Mary Alice is buried in the Dunn family plot in Rindge, and I would assume that Etta’s grave is in Worcester. Charles, who died at the age of 52 in 1912, is buried in Dublin, in the Smith-Cogswell plot. Although he married a woman named Annie in 1893, she is not buried there.
The 1880 census shows Charles, then 20 years old, living and working as a hired laborer on the farm of Annie Pierce in East Jaffrey. In 1886 the Cheshire County Gazetteer lists him as farming along with his father, Leonard, on the family farm. The 1900 census, taken two years after Leonard’s death, still shows Charles as a farmer, now living with his wife Annie in Jaffrey. It’s not the same Annie that he worked for in 1880- that Annie was the widow of a prosperous Jaffrey farmer, about fifteen years older than Charles. Charles’s wife is six years younger, and, according to the census, was born in Indiana. The census also reveals that they have no children, although Annie has given birth to a child who has died. Charles owns the farm free and clear, with no mortgage.
Ten years later, Charles and Annie are missing from Jaffrey’s 1910 census listing- in fact, I can’t find them anywhere in that year’s census. (I was intrigued by a listing of a Charles and Annie Smith living in New Mexico in 1910- especially when I saw that that Annie was also originally from Indiana- but the rest of the couple’s data didn’t match).
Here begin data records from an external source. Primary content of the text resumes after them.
Computed values

[HSE06] monoclinic CaCdAg4S4 (space group C2/m, no. 12): mean atomic volume = 20.5 Å^3/atom
[PBEsol] monoclinic LaAuO3 (space group P21/m, no. 11): static εr = 12.4
[SG4] monoclinic MgZnGe2As4 (space group Pc, no. 7): effective mass of electrons = 0.05 m₀
[r2SCAN+SOC] monoclinic Sc2CuAl3 (space group Cm, no. 8): electronic DOS in a window of about ±0.2 eV centered on the Fermi energy = 0.623 states/eV per atom
[rev-vdW-DF2] orthorhombic Zr2N (space group Pnnm, no. 58): mean atomic volume = 16.0 Å^3/atom
[PBEsol] trigonal In2Ga2NSb3 (space group P3m1, no. 156): formation enthalpy = 0.14 eV/atom
[r2SCAN] trigonal BaSrAu2P2 (space group P-3m1, no. 164), same cell size and shape as BaSrAg2P2: theoretical Eg = 0.00 eV
[r2SCAN-L] tetragonal SbTe (space group I4/mmm, no. 139): mean atomic volume = 32.2 Å^3/atom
Computed values

## trirutile zinc tantalate
DFT-PBEsol results
formation enthalpy: -2.58 eV atom⁻¹

## Be2Si2BiSb3 [C2]
DFT-HSE06 results
formation enthalpy: 0.08 eV atom⁻¹

## Ti2GeO [R3m]
r2SCAN+rVV10 results
formation enthalpy: -1.50 eV atom⁻¹

## CaAgBi [F-43m]
DFT-r2SCAN results
formation enthalpy: -0.63 eV atom⁻¹

## RbTlS5 [Cm]
MACE-MPA-0 (machine-learned potential) results
remark: doubtful: it relaxed to a cell whose proportions differ from the given one's by over 8%
formation enthalpy: -0.37 eV atom⁻¹

## HfZr2S6 [P-31m]
HSE06+D3(BJ) results
formation enthalpy: -1.87 eV atom⁻¹

## GaTaSCl4 [C2]
DFT-r2SCAN results
remark: doubtful: it includes the strain energy of another functional's geometry
formation enthalpy: -1.21 eV atom⁻¹

## Sr-Cu-Pd-Ga compound SrCuPdGa2 [I-4m2]
DFT (LDA) results
formation enthalpy: -0.51 eV atom⁻¹

## ordered ZnS0.6Se0.4 [R3m]
DFT-r2SCAN results
formation enthalpy: -0.92 eV atom⁻¹

## Nb-Zn compound Nb5Zn [P-62m]
PET-MAD-S 1.6 (machine-learned potential) results
formation enthalpy: 0.21 eV atom⁻¹

## magnesium scandium iridium silicide (MgScIrSi) [F-43m]
MACE-MPA-0 (machine-learned potential) results
formation enthalpy: -0.52 eV atom⁻¹

## potassium mercury telluride (K2HgTe) [Fm-3m]
DFT-PBEsol results
formation enthalpy: -0.73 eV atom⁻¹

## hafnium zirconium molybdenum nitride (HfZr2MoN4) [I4/mmm]
DFT-HSE06 results
remark: doubtful: it includes the strain energy of another functional's geometry
formation enthalpy: -1.39 eV atom⁻¹

## PSeCl [P2_1/m]
optB88-vdW results
formation enthalpy: -0.30 eV atom⁻¹

## La-Y-Mg compound La2YMg [Pmmm]
AM05 results
formation enthalpy: 0.00 eV atom⁻¹

## CaRhSi5 [P4/mmm]
DFT-HSE06 results
formation enthalpy: -0.14 eV atom⁻¹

{"compound": "InGa3N3As", "space_group": "Cm", "method": "GFN1-xTB (tight binding)", "bulk modulus [GPa]": 79}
First-principles data

- Pb2GeTe3(11-20) surface (P3m1, No. 156): r²SCAN (remark: on (11−20), next to Ge and Te) barrier to splitting gaseous H2 in r2SCAN 1.174 eV, energy of H2's fragments side by side in r2SCAN 0.91 eV, transition-state energy for splitting H2 in r2SCAN 1.17 eV
- Ag2BeSnTe4 (I-4): QSGW with the vertex band gap by QSGW with the vertex 1.36 eV, least direct gap by QSGW with the vertex 1.43 eV
- half-Heusler YNiBi: r²SCAN net moment 0.0 μB per atom
- Zr6MnZn5 (Immm, No. 71): r²SCAN shear modulus 49 GPa, Young's modulus 129 GPa
- SrPb2Bi (P4/mmm, No. 123): r²SCAN+rVV10 mean energy of a set of vacancies 0.61 eV
- LiRh4Al3 (Im-3m, No. 229): r²SCAN volume 13 Å³ per atom
- ordered Mg0.25Zn0.75O (Cm, No. 8): r²SCAN energy of formation -1.9 eV per atom
- CoZr7O16 (P1, No. 1): HSE computed band gap 1.9 eV
- Rb2Ti2O5 (C2/m, No. 12): r²SCAN energy of formation -2.9 eV per atom
- Mn3Al4 (Immm): r²SCAN energy of formation -0.2 eV per atom
- LaRhBi2 (P4/nmm), (100) surface: r²SCAN+rVV10 work function 3.6 eV
- BaWO4-II: r²SCAN depth of the self-trapped hole's level 2.18 eV, hole self-trapping energy 0.723 eV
First-principles data

In₂AgSbTe₂ [I4̄m2, tetragonal] by HSE06+D3 → theoretical band gap 0.63 eV
hexagonal GaInO₃ by r2SCAN+rVV10 → shear modulus 83 GPa, Young's modulus 219 GPa
BaSiP₂O₈ [C2/m, monoclinic] by DFT-r2SCAN → volume 12.5 Å³/atom
BiDyBr₆ [C2, monoclinic] by r2SCAN+rVV10 (remark: 4f moments left out) → magnetic moment 0.00 μB/atom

tetragonal BaCaTi2O6 (space group P4mm, tetragonal); SCAN (remark: doubtful); average electron effective mass 0.64 m0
Computed values

We ran MACE-MPA-0 (machine-learned potential) on Cu2ZnSnSe4 (I-42m) (+3% biaxial strain in the (001) plane) and found that its energy relative to the unstrained structure is 7.616 meV per atom and its half-trace of the in-plane stress tensor (compression negative) is 1.665 GPa.

When NbP (I41md) (-1% axial strain in the [001] direction) is calculated with DFT (LDA), the energy relative to the unstrained structure is 1.208 meV per atom and the σ (uniaxial, tension positive) is -2.335 GPa.

We ran rev-vdW-DF2 on Hf3S4Se2 (P-3m1) (-1% isotropic strain within the (0001) plane) and found that its energy relative to the unstrained structure is 2.382 meV per atom and its half-trace of the in-plane stress tensor (compression negative) is -1.589 GPa.

We ran GFN1-xTB (tight binding) on ordered Ga0.5Al0.5P (R3m) (+1% isotropic strain within the (11-20) plane) and found that its energy relative to the unstrained structure is 1.931 meV per atom and its half-trace of the in-plane stress tensor (compression negative) is 1.395 GPa.

We ran DFT (LDA) on ordered Ta0.5Nb0.5P (Imm2) (+1.5% axial strain in the [010] direction) and found that its energy relative to the unstrained structure is 2.790 meV per atom and its σ (uniaxial, tension positive) is 3.800 GPa.

We ran PBE+D3(BJ) on Ga8Te3Se3S2 (Cm) (+1.5% uniaxial strain along [010]) and found that its energy relative to the unstrained structure is 1.288 meV per atom and its σ (uniaxial, tension positive) is 1.118 GPa.

When LaPb2TaO6 (R-3) (+3.6% shear strain between [11-20] and [0001]) is calculated with SevenNet-l3i5+D3(BJ) (machine-learned potential), the energy relative to the unstrained structure is 2.696 meV per atom and the shear stress is 1.567 GPa.

We ran rev-vdW-DF2 on H (I4/mmm) (ε = +2.4% along [001], all other strain components zero) and found that its energy relative to the unstrained structure is -0.458 meV per atom and its σ (uniaxial, tension positive) is 0.029 GPa.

Computed values

Compound, Symmetry, Method, Lowest optical phonon at the zone centre (negative if imaginary) [cm⁻¹]
rhombohedral SnSc₂P, R-3m, DFT-r2SCAN, 105.3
CrScC₂ (space group No. 129) / DFT-r2SCAN / bulk modulus 208 GPa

## YCo2AlC (space group #63), Hf_Y center, 1 out of 6
r2SCAN+SOC results
energy of substitution: 0.4 eV

## Y3Sn7 (space group #65)
SevenNet-0 (machine-learned potential) results
heat of formation: -0.6 eV per atom

## Cs2TlAs (space group Amm2), (010) surface, 5.6 Å film
r²SCAN results
calculated band gap: 0.8 eV

## cubic perovskite strontium ferrate(IV) (space group #221), Nb_Sr center, 1 out of 8
r²SCAN results
a-axis length: 3.856 Å
doped-site bond distance d_avg, averaged over the 12 nearest neighbours: 2.517 Å
atomic volume change ΔΩ/Ω0: 2.347 %

## MgCdSSe (space group #6), (010) face, 6.2 Å thick film
r²SCAN results
surface energy σ: 0.5 J m-2

## MoNi2, thin (001)-oriented layer, ~8 Å thick ({0001} of the parent hexagonal lattice), outermost Ni replaced by Pt
GGA-PBEsol results
average nearest-neighbor distance: 2.531 Å
geometric thickness (center to center of the outermost atoms): 6.589 Å
nearest-neighbour separation between a substitutional atom and the host film: 2.549 Å

## Ba4Pd3 (space group #220)
HISS results
density of electronic states g(E) within roughly 0.4 eV on either side of the Fermi level: 0.485 states/eV per atom

## Pb3Sn2Se5 (space group #166), (11-20) face, 4.3 Å thick film
HSE results
calculated lowest direct band-gap energy E_dir: 1.867 eV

Simulation summary

crystal  symmetry  case  theory  remark  top optical phonon [cm⁻¹]
NaSrAs  F-43m  -  PET-OMAD-S (machine-learned potential)  without LO-TO splitting  157
ordered Cs0.5Rb1.5S  #115  -  PBEsol  without LO-TO splitting  178
Hf4 Rh1 Zn1  #123  (001)-plane biaxial strain: +3%, cell clamped out of plane  MACE-MPA-0 (machine-learned potential)  without LO-TO splitting  143
N1 Zr2  #141  biaxial ε∥ = +4.5%, (001) plane  r2SCAN  without LO-TO splitting  546
Ca1 Mg1 O8 S2  #148  -  PBEsol  without LO-TO splitting  1155
Hg4 Mg1 Se4 Te2 Zn1  #8  at 8 GPa  PBEsol  without LO-TO splitting  354
PdCuAsO  P4/nmm  -  PBEsol  without LO-TO splitting  516
C3 Ge1 Pb1  #166  -  rev-vdW-DF2  without LO-TO splitting  1060
Cu1 La1 O3  #167  +1.2% [11-20] uniaxial strain  r2SCAN  without LO-TO splitting  588
CuAu-ordered copper aluminum selenide  -  +1.6% [110] uniaxial strain, lateral dimensions fixed  r2SCAN+D3(BJ)  without LO-TO splitting  375
Mg1 N2 Zr1  #166  at 10 GPa  r2SCAN  without LO-TO splitting  675
Al1 V3  #123  biaxial ε∥ = -2.4%, (100) plane  MACE-MPA-0 (machine-learned potential)  without LO-TO splitting  305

First-principles data

With revTPSS, we obtain for HfSiO4 [I41md] (under 15 GPa) a volume of 9.7 Å³/atom. When HfSiO4 (I41/amd) at ambient pressure is measured, the volume is 10.73 Å³/atom (diffraction).
Calculations on CsLiSnN2 [P-4m2] (-0.5% isotropic strain within the (001) plane) with PBEsol yield a volume of 18.9 Å³/atom.
With PBE+D3(BJ), we obtain for ordered GaTe0.5Se0.5 [R3m] (under 2 GPa) a volume of 25.6 Å³/atom.
With PET-MAD-S 1.6 (machine-learned potential), we obtain for La2Ni7 [R-3m] (+1% isotropic strain within the (0001) plane) a volume of 14.8 Å³/atom. As measured, unstrained La2Ni7 (P63/mmc) has a volume of 15.12 Å³/atom (diffraction).
Calculations on MgScSe2I [I-4m2] with PET-OMAD-S (machine-learned potential) yield a volume of 28.8 Å³/atom.
With PBEsol, we obtain for B12GeC2 [Cm] (under uniaxial strain of +2.4% in the [001] direction) a volume of 8.1 Å³/atom.
With PET-MAD-S 1.6 (machine-learned potential), we obtain for Ti3Mo5N8 [Pmm2] (under uniaxial strain of +3% in the [001] direction) a volume of 10.1 Å³/atom.
With PBEsol, we obtain for ZrWMo [Imma] (+0.5% isotropic strain within the (001) plane) a volume of 18.0 Å³/atom.
With MACE-MPA-0+D3(BJ) (machine-learned potential), we obtain for Sr2ZrHfO6 [I4/m] a volume of 13.9 Å³/atom.
With PBE+D3(BJ), we obtain for Mg3Sn5O8 [P4mm] a volume of 17.2 Å³/atom.
Calculations on hexagonal close-packed W with AM05 yield a volume of 16.0 Å³/atom. Measurements on W (Im-3m) find a volume of 15.85 Å³/atom (diffraction).
Calculations on ordered Zr1.5Ti1.5InC [P-4m2] with PBE yield a volume of 17.3 Å³/atom.
With PBEsol, we obtain for ZrC [P63mc] (-2% isotropic strain within the (0001) plane) a volume of 15.8 Å³/atom. As measured, unstrained ZrC (Fm-3m) has a volume of 12.98 Å³/atom (298 K, diffraction).
With PBEsol, we obtain for Mg6CuO7 [R-3m] a volume of 9.4 Å³/atom.
Calculations on SnGe5 [I-4m2] with revTPSS yield a volume of 25.1 Å³/atom.
Calculations on Cd2HgSe3 [P3m1] with PET-OMat-S+D3(BJ) (machine-learned potential) yield a volume of 29.0 Å³/atom.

* IrPd2 in I4/mmm, at 12 GPa: mTASK mean density of states in a window of roughly ±0.2 eV centred on E$_{F}$ 1.536 states/eV per atom, ⟨v$_{F}$⟩ 3.686 10⁵ m/s
* NiSeO in No. 198: SCAN mean density of states in a window of roughly ±0.4 eV centred on E$_{F}$ 0.642 states/eV per atom
* Sr$_{7}$In$_{3}$O$_{2}$ (strontium indium oxide) in No. 65, +2% uniaxial strain along [100]: r²SCAN longest center-to-vertex distance in the In coordination polyhedron 3.771 Å, mean transverse normal strain -0.541 %
* C4H4As8 in P21/c, at 12 GPa: HSE (remark: doubtful: the k-points may have missed a band edge, or a crossing of bands) computed smallest direct gap 0.278 eV
* Nb-W-Co-Ni compound Nb$_{2}$WCo$_{4}$Ni in No. 47: PET-OMat-S (machine-learned potential) G$_{VRH}$ 89.81 GPa, isotropic Young's modulus in the Voigt–Reuss–Hill (VRH) scheme 236.6 GPa, VRH Poisson's ratio 0.317, polycrystalline longitudinal sound velocity 5.617 km s⁻¹, polycrystalline shear wave velocity 2.908 km s⁻¹, Debye characteristic temperature from elastic data 412.4 K
* LuScH2Br4 in P-6: SevenNet-l3i5+D3(BJ) (machine-learned potential) volume per atom 19.8 Å³/atom
* CaAu2Sn7 in I4/mmm, +0.75% uniaxial strain along [001]: HSE volume per atom 26.3 Å³/atom
* Zn$_{4}$SbP$_{3}$Cl$_{4}$ in No. 8: r2SCAN+D3(BJ) orientationally averaged effective hole mass (harmonic average) 0.436 m₀
* Sb$_{3}$Se$_{4}$ in No. 166, -3.6% uniaxial strain along [11-20]: MN12-SX computed band gap E$_{g}$ 0.00 eV
* La$_{2}$Pd$_{4}$Sn$_{3}$Si (lanthanum palladium tin silicide) in No. 115: MS-PBEl formation energy -0.88 eV/atom
* Ti-Ni-Zn-Al compound Ti$_{2}$Ni$_{4}$ZnAl in No. 164, -2.4% uniaxial strain along [1-100]: r²SCAN cell length a 3.928 Å, c 7.598 Å, D$_{calc}$ 6.809 g/cm3, mean nearest-neighbour distance 2.410 Å, smallest first-neighbour distance of zinc 2.364 Å, longest center-to-vertex distance in the Zn coordination polyhedron 2.394 Å
* Sc-Fe-Co compound Sc$_{2}$FeCo$_{3}$ in No. 166, +1.6% biaxial strain in the (0001) plane, other dimensions held: TASK magnetic moment 0.85 Bohr magnetons per atom
* Ta$_{2}$Nb$_{4}$As$_{3}$Bi$_{3}$ in No. 8, +3% biaxial strain in the (100) plane: SOGGA computed band gap E$_{g}$ 0.00 eV
* LaOs$_{2}$Cd$_{2}$C (lanthanum osmium cadmium carbide) in No. 123: r2SCAN+SOC volume per atom 18.0 Å³/atom
* indium metal (In) in No. 139: GGA-PBEsol volume per atom 25.2 Å³/atom; vs experiment: volume 26.14 Å³/atom (diffraction)
* HgTe in P6422: GGA-PBEsol mean density of states in a window of roughly ±0.2 eV centred on E$_{F}$ 0.046 states/eV per atom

Computed values

HSE06 run on NaGaAsH (P63mc) finished: volume = 18.6 Å³/atom
rSCAN run on SnS (P21/m) finished: hole effective mass (harmonic mean over directions) = 0.166 m0; vs measured: SnS (orthorhombic, Pnma): hole mass = 0.95 m_e (density-of-states)
LAK run on BaGa2B2O7 (R32) (remark: doubtful) finished: hole effective mass (harmonic mean over directions) = 7.434 m0
PET-OMat-S (machine-learned potential) run on VCrP8 (C2) finished: ΔHf = -0.32 eV per atom
vdW-DF-C09 run on SrPt2Zn3 (Cmcm) finished: density of states within about 0.4 eV of the Fermi energy = 0.382 states/eV per atom
PET-MAD-S 1.6 (machine-learned potential) run on Ti4ZnRh (P4/nmm), at 16 GPa finished: volume = 14.1 Å³/atom
BEEF-vdW run on Ti3Nb3Ge4 (Amm2), +2% biaxial strain in the (001) plane, other dimensions held finished: density of states within about 0.2 eV of the Fermi energy = 0.438 states/eV per atom, strain energy per atom = 13.13 meV/atom, mean biaxial stress (tension positive) = 6.259 GPa
r2SCAN+D3(BJ) run on LaBr3 (Cmcm) finished: volume = 30.9 Å³/atom; vs measured: LaBr3 (P63/m): volume = 30.98 Å³/atom (diffraction)
PET-OMat-S (machine-learned potential) run on RhRu6Pt (P-6m2), on the lattice of RhCo6Pt finished: isotropic shear modulus μ (Hill approximation) = 266.0 GPa, Young's modulus E in the Hill approximation = 699.7 GPa, single-crystal elastic constant C11 = 1012 GPa, single-crystal elastic constant C12 = 446.3 GPa, single-crystal elastic constant C13 = 409.9 GPa, single-crystal elastic constant C33 = 1128 GPa
PET-OMAD-S (machine-learned potential) run on Al4BP5 (R3m) finished: isotropic shear modulus μ (Hill approximation) = 46.26 GPa, Young's modulus E in the Hill approximation = 118.5 GPa, single-crystal elastic constant C11 = 149.6 GPa, single-crystal elastic constant C12 = 58.68 GPa, single-crystal elastic constant C13 = 50.72 GPa, single-crystal elastic constant C33 = 195.6 GPa
HSE06+D3 run on C2H4N2O2 (P21/c), at 6 GPa finished: lattice parameter a = 3.146 Å, lattice parameter b = 5.797 Å, lattice constant c = 8.440 Å, density = 1.993 g/cm^3, avg. NN distance rNN = 1.102 Å, shortest H nearest-neighbour distance = 1.044 Å; vs measured: C2H4N2O2 (P21/c): a = 3.493, b = 6.195, c = 8.952 Å (single crystal, 100 K, single-crystal X-ray diffraction, on the paper's own axes)
PBEsol run on TaAg2Al2Ge (I4/mmm) finished: lowest optical-branch frequency at the BZ center (negative for an imaginary mode) = -43.71 cm⁻¹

r2SCAN run on tantalum germanide TaGe in P213 finished: elastic shear modulus = 99 GPa, Young modulus = 252 GPa
HSE06 run on CsH2PO2 in Pnma finished: calculated minimum direct band gap = 6.84 eV
G0W0 with spin-orbit coupling run on cubic PbZrO3 in Pm-3m finished: calculated bandgap = 3.26 eV
r2SCAN run on CrRh6Zn5 intermetallic in Cmmm finished: bulk modulus B_0 = 198 GPa
r2SCAN run on Mn3FeCo4 intermetallic in P4/mmm finished: enthalpy of formation = -0.16 eV per atom
r2SCAN run on Cu2MgSiSeS3 in Cm finished: magnetization M = 0.00 μB/atom
r2SCAN run on Mn3Pd5Sn2 in R-3m finished: bulk modulus B_0 = 139 GPa
r2SCAN run on Ga3TiN4 in Pm-3m (remark: the magnetic order is undecided) finished: largest local moment = 0.53 μ_B, volume magnetization μ_0M = 0.11 T, absolute spin polarisation at the Fermi level = 64 %, energy of the lowest non-ferromagnetic order relative to the ferromagnetic state = 0.0 meV per magnetic atom
r2SCAN run on AlRaSi5O2N7 in P1 finished: bulk modulus B_0 = 169 GPa
r2SCAN run on magnesium nitride chloride (Mg2NCl) in R-3m finished: mass per unit volume = 2.92 g/cc, decomposition energy ΔE_d (compound minus competing phases) = 5 meV atom⁻¹, cohesive energy (E_coh) = 3.76 eV per atom
r2SCAN run on Cu2SiSeS2 in Imm2 finished: bulk modulus B_0 = 82 GPa
HSE06 run on CrCl2F in Immm finished: calculated bandgap = 3.94 eV
r2SCAN run on calcium scandium oxide CaSc2O in R-3m finished: elastic shear modulus = 27.4 GPa, Young modulus = 71 GPa
r2SCAN run on lead zirconium titanium oxide Pb3Zr2TiO9 in P3m1 finished: enthalpy of formation = -2.65 eV per atom
r2SCAN run on lutetium cobalt boride Lu3Co11B4 in P6/mmm (remark: the magnetic order is undecided) finished: largest local moment = 1.96 μ_B, volume magnetization μ_0M = 0.60 T, absolute spin polarisation at the Fermi level = 55 %, energy of the lowest non-ferromagnetic order relative to the ferromagnetic state = 2 meV per magnetic atom
r2SCAN+rVV10 run on RbH3P2O6 in P-1, (111) surface finished: specific surface energy = 0.34 J m⁻²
Calculated properties

r²SCAN+SOC gives TaNi5 in P-62m (-3% uniaxial strain along [0001]) a ΔE vs. the undeformed cell of 10.44 meV atom⁻¹ and a longitudinal stress in uniaxial tension (+) or compression (−) of -9.756 GPa.
PBEsol predicts that V2MoO8 in Cmm2 (+2% equibiaxial strain in (001), other strain components zero) has a ΔE vs. the undeformed cell of 13.18 meV atom⁻¹ and a half-trace of the in-plane stress tensor (compression negative) of 7.888 GPa.
MACE-MPA-0 (machine-learned potential) gives beta-TeO3 (under uniaxial strain of +2% in the [0001] direction) a ΔE vs. the undeformed cell of 2.456 meV atom⁻¹ and a longitudinal stress in uniaxial tension (+) or compression (−) of 3.307 GPa.
PBEsol gives ordered Mg0.25Cd0.75S0.75Se0.25 in P3m1 (-2.4% equibiaxial strain in (0001)) a ΔE vs. the undeformed cell of 8.258 meV atom⁻¹ and a half-trace of the in-plane stress tensor (compression negative) of -2.228 GPa.
PET-MAD-S 1.6 (machine-learned potential) gives Nb2W3Mo4 in P-3m1 (+1% equibiaxial strain in (0001), other strain components zero) a ΔE vs. the undeformed cell of 4.365 meV atom⁻¹ and a half-trace of the in-plane stress tensor (compression negative) of 4.240 GPa.
PBEsol predicts that InAl2B2N5 in Imm2 (uniaxially strained by +3% along [001], zero transverse strain) has a ΔE vs. the undeformed cell of 11.05 meV atom⁻¹ and a longitudinal stress in uniaxial tension (+) or compression (−) of 12.72 GPa.
r2SCAN predicts that Sc3AlN4 in C2/m (+1.5% biaxial strain in the (001) plane, other dimensions held) has a ΔE vs. the undeformed cell of 7.555 meV atom⁻¹ and a half-trace of the in-plane stress tensor (compression negative) of 7.664 GPa.
PET-MAD-S 1.6 (machine-learned potential) predicts that ordered Mg0.8Zn0.2S0.4Se0.6 in Imm2 (+1.5% equibiaxial strain in (001), other strain components zero) has a ΔE vs. the undeformed cell of 3.843 meV atom⁻¹ and a half-trace of the in-plane stress tensor (compression negative) of 1.653 GPa.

[LDA (VWN)] ordered Sc0.5Ga0.5N (P3m1): hole eff. mass (directional harmonic avg.) = 2.508 m₀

So what happened to Annie? It’s still a mystery to me. It’s possible she survived Charles, and may have remarried. The house Leonard Smith owned, and presumably left to his son on Gilmore Pond, was, by 1930, the summer home of a wealthy investment banker from Boston. I haven’t traced the ownership of the house- that may provide the answer to the mystery.
There is also a possible clue in the Dublin graveyard- an uncarved stone which happens to be in just about the location where you might have expected Annie to be buried. In the first picture, the first stone on the left is Leonard Smith, Charles’s father. Next is Charles’s grave, and then the “natural” stone.